Brown faces former team

Published Jan. 13, 2012 10:26 a.m. ET

The Cleveland Cavaliers who step onto the Staples Center court Friday won't resemble the group that walked off the floor in defeat under Coach Mike Brown in the 2010 Eastern Conference semifinals.

Gone from the team that lost to Boston in six games are LeBron James, Mo Williams, Zydrunas Ilgauskas, J.J. Hickson and Shaquille O'Neal. Also missing from the Cavaliers will be Brown, whose team's collapse in the series after holding a two-games-to-one lead cost him his job.

Brown is now the Lakers' coach, trying to bring his new team something he could not achieve in Cleveland: an NBA title.

That's not to say Brown didn't succeed in his five seasons in Cleveland. He won a franchise-record 66% of his games and took the Cavaliers to the NBA Finals in 2007. But he couldn't win the title that owner Dan Gilbert coveted and had his offensive imagination and player rotations questioned by James.

The always gracious Brown hardly seemed bitter after his dismissal. He thanked Gilbert for his first NBA head coaching opportunity and later said working with James helped prepare him for his next superstar pupil, the Lakers' Kobe Bryant.

Bryant has slightly upstaged Miami's James this season, averaging 30.3 points to James' 29.0 points despite playing with a torn ligament in his right wrist.
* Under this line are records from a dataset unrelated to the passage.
Approximate values: calculated results with some random noise added.

We report the approximate r2SCAN+rVV10 with HSE06 band edges valence band lineup (YF<sub>3</sub> measured from SrS) for the YF<sub>3</sub>(010) (Pnma)/SrS(100) (Fm-3m) heterointerface as about -6.03 eV.
For the relative energy of the most stable configuration found at 4.36 Å separation (q = +1, closest pair set to zero) of a Ge-on-Si substitution neighboring an As-on-Si substitution in 4H-SiC, approximate DFT-r2SCAN yields 0.0 eV.
With exchange and correlation described by approximate DFT-r2SCAN, the segregation energy at the most favorable site for Au in Pt at 500 K is about 0.0 eV.
[approximate r2SCAN with hybrid band edges] The hole barrier height for an a-La<sub>0.7</sub>Nb<sub>0.3</sub>O<sub>1.8</sub> gate dielectric on 1L MoS<sub>2</sub> (remark: a learned potential made the glass; this method failed its lab check) is 0.1 eV.
Note on the SrGa<sub>4</sub>(101) (I4/mmm)/Ge<sub>2</sub>Sb<sub>2</sub>Te<sub>5</sub>(0001) (P-3m1) contact (remark: this method failed a lab check: a barrier's change between two metals on one substrate): E<sub>c</sub> − E<sub>F</sub> at the interface with approximate r2SCAN+rVV10 with HSE06 band edges is 0.15 eV.
We consider the interface between NiSi and Si(111), with Sc segregation (remark: this method failed its lab check), for which the approximate r2SCAN with HSE06 band edges E<sub>c</sub> − E<sub>F</sub> at the interface is about 0.54 eV.
The approximate DFT-r2SCAN prediction for the metastable (+/0) level relative to the valence band maximum of a S-on-O substitution neighboring a S-on-O substitution in wurtzite ZnO (P6<sub>3</sub>mc, no. 186) is about -0.20 eV.
Note on a substitutional Zn atom neighboring a substitutional P atom in Si-I (remark: at or just beyond a band edge in HSE06): (+/0) level's depth below the conduction band minimum with approximate DFT-HSE06 is 1.4 eV.
Note on a Zn vacancy defect neighboring a Na-on-Zn substitution in zinc-blende ZnS (F-43m, no. 216) (remark: Na_Zn–v_Zn can rearrange into a lower defect): metastable (2-/3-) level relative to the valence band maximum with approximate DFT-HSE06 is 1.77 eV.
Here the binding energy (energy released on pairing) for neutral defects for C on P's site next to P on In's site in zinc-blende InP (F-43m) is given by approximate DFT-HSE06 as 1.66 eV.
Entry for a N-on-O substitution neighboring a Mg-on-Ti substitution in anatase TiO<sub>2</sub> (I4<sub>1</sub>/amd, no. 141) (remark: Mg_Ti–N_O(+5) has rearranged away from the named sites; Mg_Ti–N_O(+5) may not be converged): approximate DFT-r2SCAN metastable (5+/4+) level relative to the valence band maximum = about 2.45 eV.
The approximate r2SCAN with HSE06 band edges prediction for the E<sub>F</sub> − E<sub>v</sub> at the interface of the interface between AgZn and Ge(100) (remark: this method failed its lab check) is about 0.2 eV.
The approximate DFT-r2SCAN prediction for the ideal work of separation with unrelaxed surfaces of a-HfO<sub>2</sub> with a Ni<sub>3</sub>Ga overlayer (remark: a learned potential made the glass) is 1.44 J/m2.
In this work, the migration barrier height along [1 -1 1] for interstitial Na diffusion in garnet Y<sub>3</sub>Al<sub>5</sub>O<sub>12</sub> (+1 charge state) at the approximate DFT-HSE06 level is about 0.2 eV.
Within approximate DFT-HSE06, the binding energy (energy released on pairing) for Al<sub>Si</sub><sup>-</sup> + B<sub>C</sub><sup>-</sup> -> (Al<sub>Si</sub>–B<sub>C</sub>)<sup>2-</sup> for a B-on-C substitution neighboring an Al-on-Si substitution in 4H-SiC comes to -0.98 eV.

Bryant's last two performances have been superlative; 48 points in a victory over Phoenix on Tuesday and 40 in a triumph over Utah the following night.

"They're both competitive, they both want to win," Brown said when asked about Bryant and James. "There's just a different feel to the two guys that it's hard to put into words right now. They're both obviously guys that know how to perform at a high level.

"Their games are very different on both ends of the floor, but especially offensively. LeBron is a guy who is still learning and still growing and the reality of it is, being down there with Dwyane Wade is helping him. Every year, every game, he's getting better."

The differences carry over to their personalities, Brown said.

"LeBron, he's a guy that likes to laugh and joke and he knows there's a time to be serious," Brown said. "He's youthful, I guess. That's probably the word, where Kobe is not as much. Kobe is more serious-minded, but Kobe knows how to have fun in his own way too."